| TASK DETAILS |
What you return must be the lines of the data that hold the word "orthorhombic".

| THE RECORDS |
——
Task: estimate the SevenNet-l3i5 (machine-learned potential) result for CrP2 (chromium diphosphide) (space group #187) (remark: without LO-TO splitting).
Answer: highest Γ-point phonon frequency 596 cm⁻¹

In experiments on unstrained MgSiN2 (wurtzite-derived orthorhombic, Pna21), the highest zone-centre phonon is 1026 cm⁻¹ (powder, Raman).
Q: What does PBEsol give for chalcopyrite magnesium silicon nitride (+2.4% biaxial strain in the (001) plane) (remark: without LO-TO splitting)?
A: The highest Γ-point phonon frequency is 858 cm⁻¹.

Task: estimate the PET-MAD-S 1.6 (machine-learned potential) result for Ba2N6IBr (space group Pm) (remark: without LO-TO splitting).
Answer: highest Γ-point phonon frequency 2126 cm⁻¹

Task: estimate the PET-OMAD-S (machine-learned potential) result for NiAl3 (nickel trialuminide) (space group #47) (+0.8% biaxial strain in the (001) plane) (remark: without LO-TO splitting).
Answer: highest Γ-point phonon frequency 432 cm⁻¹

Computed values

Calculations on fluorite-type PtGa₂ (space group Fm3̄m) with r2SCAN meta-GGA yield an E_form of the lowest-energy stoichiometric antisite pair of 1.85 eV.
With r²SCAN+rVV10, we obtain for Bi2SnTe4 (space group R-3m) an E_form of the lowest-energy stoichiometric antisite pair of 0.25 eV.
Calculations on orthorhombic Al1 N1 Zr3 (space group Cmcm) with r2SCAN meta-GGA yield an E_form of the lowest-energy stoichiometric antisite pair of 3.31 eV.
With r2SCAN meta-GGA, we obtain for δ-AuSn (space group P63/mmc) an E_form of the lowest-energy stoichiometric antisite pair of 1.08 eV.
——
| RESPONSE BELOW |
In experiments on unstrained MgSiN2 (wurtzite-derived orthorhombic, Pna21), the highest zone-centre phonon is 1026 cm⁻¹ (powder, Raman).
Calculations on orthorhombic Al1 N1 Zr3 (space group Cmcm) with r2SCAN meta-GGA yield an E_form of the lowest-energy stoichiometric antisite pair of 3.31 eV.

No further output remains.